WORK REQUIRED. In one or two sentences, explain what the appellant uses the present appeal to challenge, according to the judgment, and what the application under section 17 of the A&C Act was seeking.

TEXT.

---+---

Date of Decision: 28th March 2024
+ ARB. A. (COMM.) 18/2024 & I.A. 7167/2024, I.A. 7168/2024, I.A. 7169/2024
ROADWAY SOLUTIONS INDIA INFRA LIMITED ….. Appellant
Through: Mr. Arvind Nayar, Sr. Advocate with Mr. Samir Malik, Mr. Shahan Ulla, Mr. Varun Kalra and Mr. Krishan Kumar, Advocates.
versus
NATIONAL HIGHWAY AUTHORITY OF INDIA
….. Respondent
Through: Mr. Ankur Mittal, Mr. Abhay Gupta and Mr. Ashish Gajwani, Advocates.
HON’BLE MR. JUSTICE ANUP JAIRAM BHAMBHANI
J U D G M E N T
ANUP JAIRAM BHAMBHANI J.
By way of the present appeal filed under section 37(2)(b) of the Arbitration & Conciliation Act 1996 (A&C Act), the appellant (claimant in the arbitral proceedings) impugns order dated 27.03.2024 made by a 03-Member Arbitral Tribunal, on an application under section 17 of the A&C Act seeking certain interim reliefs.

---+---

EXTRACTED INFORMATION.
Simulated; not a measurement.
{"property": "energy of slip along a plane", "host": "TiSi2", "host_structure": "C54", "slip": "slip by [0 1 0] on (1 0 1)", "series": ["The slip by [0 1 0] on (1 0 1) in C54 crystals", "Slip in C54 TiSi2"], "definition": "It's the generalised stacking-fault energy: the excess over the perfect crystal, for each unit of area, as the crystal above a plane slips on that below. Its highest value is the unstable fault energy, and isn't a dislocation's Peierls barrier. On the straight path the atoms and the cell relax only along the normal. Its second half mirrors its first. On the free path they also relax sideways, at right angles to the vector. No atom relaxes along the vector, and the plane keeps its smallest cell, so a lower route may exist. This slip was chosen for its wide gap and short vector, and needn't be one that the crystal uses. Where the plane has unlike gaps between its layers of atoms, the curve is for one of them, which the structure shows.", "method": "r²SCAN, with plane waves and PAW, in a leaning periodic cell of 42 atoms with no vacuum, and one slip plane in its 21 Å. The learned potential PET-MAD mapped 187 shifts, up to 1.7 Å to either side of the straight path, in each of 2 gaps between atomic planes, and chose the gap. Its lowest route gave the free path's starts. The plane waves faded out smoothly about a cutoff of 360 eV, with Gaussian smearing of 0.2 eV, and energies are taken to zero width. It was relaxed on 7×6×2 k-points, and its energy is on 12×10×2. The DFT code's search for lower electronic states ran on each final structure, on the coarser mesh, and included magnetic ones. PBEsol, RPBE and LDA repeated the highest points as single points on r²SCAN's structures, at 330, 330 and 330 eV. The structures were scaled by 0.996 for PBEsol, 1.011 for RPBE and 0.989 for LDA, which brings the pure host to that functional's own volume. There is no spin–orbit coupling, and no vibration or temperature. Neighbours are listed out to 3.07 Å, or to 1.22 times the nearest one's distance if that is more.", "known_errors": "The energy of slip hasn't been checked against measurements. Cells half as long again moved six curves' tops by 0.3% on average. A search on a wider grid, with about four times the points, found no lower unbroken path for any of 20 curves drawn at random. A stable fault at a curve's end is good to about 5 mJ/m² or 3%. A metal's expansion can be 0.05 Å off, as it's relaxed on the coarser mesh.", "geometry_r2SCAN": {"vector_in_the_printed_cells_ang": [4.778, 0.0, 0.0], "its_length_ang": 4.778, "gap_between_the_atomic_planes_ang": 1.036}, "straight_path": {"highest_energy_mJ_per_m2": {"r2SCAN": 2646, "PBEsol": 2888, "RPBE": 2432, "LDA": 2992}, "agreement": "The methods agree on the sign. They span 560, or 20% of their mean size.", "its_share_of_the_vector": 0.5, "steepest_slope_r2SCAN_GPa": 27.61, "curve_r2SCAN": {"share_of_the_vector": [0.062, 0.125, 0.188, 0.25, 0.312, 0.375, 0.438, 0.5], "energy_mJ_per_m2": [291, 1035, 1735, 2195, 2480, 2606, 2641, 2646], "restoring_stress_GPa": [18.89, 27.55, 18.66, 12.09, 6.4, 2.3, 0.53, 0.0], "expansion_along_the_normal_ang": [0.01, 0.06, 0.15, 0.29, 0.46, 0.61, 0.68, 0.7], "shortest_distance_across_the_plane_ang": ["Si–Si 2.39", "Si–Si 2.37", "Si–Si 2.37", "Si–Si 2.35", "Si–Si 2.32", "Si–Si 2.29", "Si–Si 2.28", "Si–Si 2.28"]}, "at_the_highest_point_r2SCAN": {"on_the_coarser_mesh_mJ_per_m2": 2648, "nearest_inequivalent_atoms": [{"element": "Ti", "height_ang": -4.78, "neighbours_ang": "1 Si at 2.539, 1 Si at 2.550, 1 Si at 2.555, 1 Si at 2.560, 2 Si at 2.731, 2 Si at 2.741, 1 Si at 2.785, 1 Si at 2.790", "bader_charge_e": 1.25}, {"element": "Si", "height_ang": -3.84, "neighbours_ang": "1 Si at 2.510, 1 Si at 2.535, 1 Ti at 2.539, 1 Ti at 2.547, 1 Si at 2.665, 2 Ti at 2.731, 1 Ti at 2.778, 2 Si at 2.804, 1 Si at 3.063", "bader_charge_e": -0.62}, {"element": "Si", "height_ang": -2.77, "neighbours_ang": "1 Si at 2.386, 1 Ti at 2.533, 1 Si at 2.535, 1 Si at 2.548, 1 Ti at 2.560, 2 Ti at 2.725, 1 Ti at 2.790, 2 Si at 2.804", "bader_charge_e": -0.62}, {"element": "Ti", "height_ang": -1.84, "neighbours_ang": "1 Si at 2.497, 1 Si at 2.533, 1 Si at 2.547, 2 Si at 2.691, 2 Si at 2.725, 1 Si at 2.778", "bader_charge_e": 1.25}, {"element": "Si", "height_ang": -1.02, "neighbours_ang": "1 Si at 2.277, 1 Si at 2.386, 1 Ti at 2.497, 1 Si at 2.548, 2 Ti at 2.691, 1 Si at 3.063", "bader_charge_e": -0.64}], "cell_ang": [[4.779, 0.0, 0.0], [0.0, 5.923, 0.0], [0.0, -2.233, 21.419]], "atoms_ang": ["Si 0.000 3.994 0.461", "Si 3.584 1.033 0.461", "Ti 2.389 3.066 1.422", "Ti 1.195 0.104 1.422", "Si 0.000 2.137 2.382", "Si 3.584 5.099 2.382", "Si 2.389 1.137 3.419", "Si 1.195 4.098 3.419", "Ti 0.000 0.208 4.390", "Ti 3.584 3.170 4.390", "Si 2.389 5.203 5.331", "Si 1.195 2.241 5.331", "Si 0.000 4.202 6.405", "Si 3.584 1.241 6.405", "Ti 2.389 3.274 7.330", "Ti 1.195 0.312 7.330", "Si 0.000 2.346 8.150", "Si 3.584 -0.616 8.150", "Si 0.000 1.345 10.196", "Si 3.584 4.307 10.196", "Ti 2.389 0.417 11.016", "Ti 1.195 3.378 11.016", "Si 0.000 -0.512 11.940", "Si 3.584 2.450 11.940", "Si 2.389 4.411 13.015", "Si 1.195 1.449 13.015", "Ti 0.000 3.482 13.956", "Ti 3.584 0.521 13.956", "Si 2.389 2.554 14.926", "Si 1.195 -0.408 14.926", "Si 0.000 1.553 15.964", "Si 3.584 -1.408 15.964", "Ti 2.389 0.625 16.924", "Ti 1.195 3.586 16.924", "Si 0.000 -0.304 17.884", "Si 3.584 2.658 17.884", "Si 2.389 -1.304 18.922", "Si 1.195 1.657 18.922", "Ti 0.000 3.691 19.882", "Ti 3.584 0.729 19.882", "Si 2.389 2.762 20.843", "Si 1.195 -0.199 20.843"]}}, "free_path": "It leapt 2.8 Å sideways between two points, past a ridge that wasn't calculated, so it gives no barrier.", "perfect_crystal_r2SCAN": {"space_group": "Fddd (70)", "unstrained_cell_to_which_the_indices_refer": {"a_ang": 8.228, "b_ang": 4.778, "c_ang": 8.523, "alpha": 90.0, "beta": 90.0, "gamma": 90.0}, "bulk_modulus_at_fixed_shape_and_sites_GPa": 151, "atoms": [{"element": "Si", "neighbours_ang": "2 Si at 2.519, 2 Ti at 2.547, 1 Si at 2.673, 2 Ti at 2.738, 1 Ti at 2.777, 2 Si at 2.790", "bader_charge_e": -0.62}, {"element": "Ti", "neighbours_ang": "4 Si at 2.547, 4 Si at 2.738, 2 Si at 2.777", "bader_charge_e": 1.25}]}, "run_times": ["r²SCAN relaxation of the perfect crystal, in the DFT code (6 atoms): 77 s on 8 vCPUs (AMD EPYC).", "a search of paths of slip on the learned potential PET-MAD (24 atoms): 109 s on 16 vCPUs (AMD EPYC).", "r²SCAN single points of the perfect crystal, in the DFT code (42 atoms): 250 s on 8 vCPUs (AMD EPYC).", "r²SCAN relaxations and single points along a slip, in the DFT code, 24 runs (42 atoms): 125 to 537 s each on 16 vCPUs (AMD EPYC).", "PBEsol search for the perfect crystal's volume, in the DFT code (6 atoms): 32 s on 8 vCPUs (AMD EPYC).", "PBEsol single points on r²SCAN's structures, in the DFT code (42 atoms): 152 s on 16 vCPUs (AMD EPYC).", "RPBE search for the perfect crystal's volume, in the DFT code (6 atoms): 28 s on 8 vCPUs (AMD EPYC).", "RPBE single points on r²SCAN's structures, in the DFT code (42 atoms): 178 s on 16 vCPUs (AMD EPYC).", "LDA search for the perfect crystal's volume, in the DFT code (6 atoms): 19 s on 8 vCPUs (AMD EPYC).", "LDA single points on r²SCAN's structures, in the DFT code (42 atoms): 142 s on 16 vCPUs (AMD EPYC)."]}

---+---

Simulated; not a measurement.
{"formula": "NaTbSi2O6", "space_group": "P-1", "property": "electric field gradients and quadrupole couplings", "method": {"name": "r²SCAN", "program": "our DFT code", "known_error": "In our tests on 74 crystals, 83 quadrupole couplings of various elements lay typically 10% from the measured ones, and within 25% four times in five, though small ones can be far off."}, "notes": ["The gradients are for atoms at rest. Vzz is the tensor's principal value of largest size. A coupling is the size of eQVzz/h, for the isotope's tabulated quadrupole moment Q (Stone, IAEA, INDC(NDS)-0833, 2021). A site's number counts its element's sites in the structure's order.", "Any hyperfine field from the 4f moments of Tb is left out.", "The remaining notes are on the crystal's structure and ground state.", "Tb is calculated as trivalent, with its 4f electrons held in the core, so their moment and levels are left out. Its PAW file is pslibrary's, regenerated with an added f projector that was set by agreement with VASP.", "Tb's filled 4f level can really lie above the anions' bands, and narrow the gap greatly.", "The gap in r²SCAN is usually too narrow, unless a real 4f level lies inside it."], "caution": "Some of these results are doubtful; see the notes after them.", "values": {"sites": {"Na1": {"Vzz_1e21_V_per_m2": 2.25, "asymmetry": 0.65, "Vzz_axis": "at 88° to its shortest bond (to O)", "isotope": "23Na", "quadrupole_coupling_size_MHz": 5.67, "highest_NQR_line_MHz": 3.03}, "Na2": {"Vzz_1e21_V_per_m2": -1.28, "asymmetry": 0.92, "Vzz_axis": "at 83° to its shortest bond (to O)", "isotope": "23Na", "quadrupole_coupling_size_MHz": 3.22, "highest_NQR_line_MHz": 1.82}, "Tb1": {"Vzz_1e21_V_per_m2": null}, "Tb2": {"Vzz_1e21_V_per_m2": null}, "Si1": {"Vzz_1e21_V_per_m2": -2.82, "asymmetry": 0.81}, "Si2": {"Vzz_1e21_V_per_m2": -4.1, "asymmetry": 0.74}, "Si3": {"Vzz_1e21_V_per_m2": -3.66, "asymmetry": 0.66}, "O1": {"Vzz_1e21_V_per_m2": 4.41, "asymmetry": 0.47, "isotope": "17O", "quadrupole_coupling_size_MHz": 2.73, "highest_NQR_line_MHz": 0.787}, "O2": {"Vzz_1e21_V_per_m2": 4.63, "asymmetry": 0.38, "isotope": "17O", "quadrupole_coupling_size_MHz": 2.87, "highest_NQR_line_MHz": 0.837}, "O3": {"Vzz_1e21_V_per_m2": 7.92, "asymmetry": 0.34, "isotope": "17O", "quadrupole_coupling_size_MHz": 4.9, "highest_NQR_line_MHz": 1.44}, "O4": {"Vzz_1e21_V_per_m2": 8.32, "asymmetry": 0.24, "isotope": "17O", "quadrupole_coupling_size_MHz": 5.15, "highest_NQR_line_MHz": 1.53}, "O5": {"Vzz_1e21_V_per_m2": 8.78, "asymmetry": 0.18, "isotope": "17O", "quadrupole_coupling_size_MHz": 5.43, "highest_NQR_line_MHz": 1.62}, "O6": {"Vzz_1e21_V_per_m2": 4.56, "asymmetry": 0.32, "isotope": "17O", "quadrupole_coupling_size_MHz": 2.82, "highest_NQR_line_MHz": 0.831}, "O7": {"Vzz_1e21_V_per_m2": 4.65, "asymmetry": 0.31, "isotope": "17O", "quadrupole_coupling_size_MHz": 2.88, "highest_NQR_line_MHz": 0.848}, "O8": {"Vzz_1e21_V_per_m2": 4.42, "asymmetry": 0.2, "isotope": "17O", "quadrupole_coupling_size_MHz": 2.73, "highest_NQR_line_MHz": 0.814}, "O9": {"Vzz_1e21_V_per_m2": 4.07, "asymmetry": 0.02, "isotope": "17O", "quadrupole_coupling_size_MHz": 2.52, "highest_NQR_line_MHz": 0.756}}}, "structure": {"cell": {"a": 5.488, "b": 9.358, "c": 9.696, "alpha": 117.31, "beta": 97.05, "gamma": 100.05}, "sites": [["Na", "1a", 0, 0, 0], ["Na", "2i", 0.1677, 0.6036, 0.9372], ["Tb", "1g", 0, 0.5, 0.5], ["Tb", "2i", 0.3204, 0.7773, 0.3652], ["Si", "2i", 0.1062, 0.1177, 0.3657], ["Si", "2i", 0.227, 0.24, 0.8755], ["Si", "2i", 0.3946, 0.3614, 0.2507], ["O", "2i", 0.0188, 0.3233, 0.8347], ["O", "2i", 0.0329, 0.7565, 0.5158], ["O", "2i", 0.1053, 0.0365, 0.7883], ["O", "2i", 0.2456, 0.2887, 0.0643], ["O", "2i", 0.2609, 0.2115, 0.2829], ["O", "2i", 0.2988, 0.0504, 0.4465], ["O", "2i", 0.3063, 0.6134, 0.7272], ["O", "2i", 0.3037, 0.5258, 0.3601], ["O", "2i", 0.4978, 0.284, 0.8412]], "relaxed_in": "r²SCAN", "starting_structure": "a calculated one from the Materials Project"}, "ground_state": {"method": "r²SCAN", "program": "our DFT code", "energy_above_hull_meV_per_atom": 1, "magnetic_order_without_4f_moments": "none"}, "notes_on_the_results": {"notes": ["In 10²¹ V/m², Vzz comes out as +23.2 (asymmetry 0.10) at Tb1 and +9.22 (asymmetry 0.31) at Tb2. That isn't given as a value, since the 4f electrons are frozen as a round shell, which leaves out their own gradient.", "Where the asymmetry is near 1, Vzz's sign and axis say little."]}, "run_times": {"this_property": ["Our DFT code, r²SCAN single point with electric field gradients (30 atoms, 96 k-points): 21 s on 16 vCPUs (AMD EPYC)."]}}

---+---

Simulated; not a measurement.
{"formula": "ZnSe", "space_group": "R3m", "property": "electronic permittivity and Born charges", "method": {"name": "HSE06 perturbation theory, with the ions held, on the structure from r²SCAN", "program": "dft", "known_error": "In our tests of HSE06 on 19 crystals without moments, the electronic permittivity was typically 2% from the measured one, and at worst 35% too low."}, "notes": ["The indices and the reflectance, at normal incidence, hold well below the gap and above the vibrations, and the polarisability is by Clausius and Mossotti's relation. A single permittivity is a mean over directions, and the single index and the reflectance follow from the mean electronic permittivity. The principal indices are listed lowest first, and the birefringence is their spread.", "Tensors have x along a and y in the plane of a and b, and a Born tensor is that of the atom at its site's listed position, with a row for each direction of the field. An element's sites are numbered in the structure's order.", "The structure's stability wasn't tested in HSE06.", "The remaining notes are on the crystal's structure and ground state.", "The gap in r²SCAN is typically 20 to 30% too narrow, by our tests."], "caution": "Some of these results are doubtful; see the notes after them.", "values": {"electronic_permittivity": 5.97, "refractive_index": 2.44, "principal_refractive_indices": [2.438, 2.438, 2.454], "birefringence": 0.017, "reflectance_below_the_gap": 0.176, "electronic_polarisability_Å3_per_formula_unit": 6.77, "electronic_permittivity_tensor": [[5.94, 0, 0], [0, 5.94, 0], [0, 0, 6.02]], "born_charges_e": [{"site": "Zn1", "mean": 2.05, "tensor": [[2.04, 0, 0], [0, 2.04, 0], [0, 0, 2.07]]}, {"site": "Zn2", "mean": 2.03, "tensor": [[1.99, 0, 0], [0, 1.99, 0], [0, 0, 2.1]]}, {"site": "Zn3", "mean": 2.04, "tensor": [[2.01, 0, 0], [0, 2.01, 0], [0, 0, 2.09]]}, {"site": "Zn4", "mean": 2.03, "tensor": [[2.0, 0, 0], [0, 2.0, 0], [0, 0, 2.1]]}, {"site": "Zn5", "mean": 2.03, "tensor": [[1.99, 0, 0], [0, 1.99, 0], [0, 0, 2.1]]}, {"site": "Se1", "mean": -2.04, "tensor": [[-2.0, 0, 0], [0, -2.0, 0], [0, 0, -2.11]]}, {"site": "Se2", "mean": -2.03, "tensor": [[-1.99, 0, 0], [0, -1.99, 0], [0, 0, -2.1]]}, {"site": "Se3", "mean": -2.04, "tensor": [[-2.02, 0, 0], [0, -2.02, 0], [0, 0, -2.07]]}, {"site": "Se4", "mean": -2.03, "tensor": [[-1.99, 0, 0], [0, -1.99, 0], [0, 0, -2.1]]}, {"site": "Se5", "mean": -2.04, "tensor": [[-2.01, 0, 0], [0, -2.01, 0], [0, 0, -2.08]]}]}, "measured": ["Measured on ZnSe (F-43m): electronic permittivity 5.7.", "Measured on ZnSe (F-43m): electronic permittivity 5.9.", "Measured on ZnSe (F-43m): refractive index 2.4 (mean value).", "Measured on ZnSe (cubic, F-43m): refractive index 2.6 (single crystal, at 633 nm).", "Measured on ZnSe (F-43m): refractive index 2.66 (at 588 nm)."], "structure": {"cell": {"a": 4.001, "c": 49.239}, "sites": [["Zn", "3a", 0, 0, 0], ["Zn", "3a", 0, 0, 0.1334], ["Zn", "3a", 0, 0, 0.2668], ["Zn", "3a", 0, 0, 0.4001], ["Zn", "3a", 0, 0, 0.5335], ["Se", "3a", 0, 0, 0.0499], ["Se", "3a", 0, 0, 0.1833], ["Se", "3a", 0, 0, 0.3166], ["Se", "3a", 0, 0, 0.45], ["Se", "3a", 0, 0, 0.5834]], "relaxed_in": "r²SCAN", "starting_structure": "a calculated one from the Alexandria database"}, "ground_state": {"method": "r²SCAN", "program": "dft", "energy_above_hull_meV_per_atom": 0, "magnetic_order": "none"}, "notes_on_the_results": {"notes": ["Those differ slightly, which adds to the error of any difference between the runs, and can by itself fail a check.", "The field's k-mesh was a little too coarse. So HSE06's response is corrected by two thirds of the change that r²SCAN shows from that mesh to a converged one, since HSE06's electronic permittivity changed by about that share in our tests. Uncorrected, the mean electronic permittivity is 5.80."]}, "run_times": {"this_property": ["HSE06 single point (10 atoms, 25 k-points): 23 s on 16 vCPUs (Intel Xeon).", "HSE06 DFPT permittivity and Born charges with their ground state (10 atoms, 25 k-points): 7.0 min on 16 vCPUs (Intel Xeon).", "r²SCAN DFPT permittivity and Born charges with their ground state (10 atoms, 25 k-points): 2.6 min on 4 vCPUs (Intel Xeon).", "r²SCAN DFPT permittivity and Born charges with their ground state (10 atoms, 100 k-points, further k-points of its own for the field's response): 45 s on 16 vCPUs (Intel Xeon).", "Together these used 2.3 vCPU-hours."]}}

---+---

YOUR RESPONSE. The appellant uses the present appeal to impugn the order dated 27.03.2024, which a 03-Member Arbitral Tribunal made on an application under section 17 of the A&C Act. That application was seeking certain interim reliefs.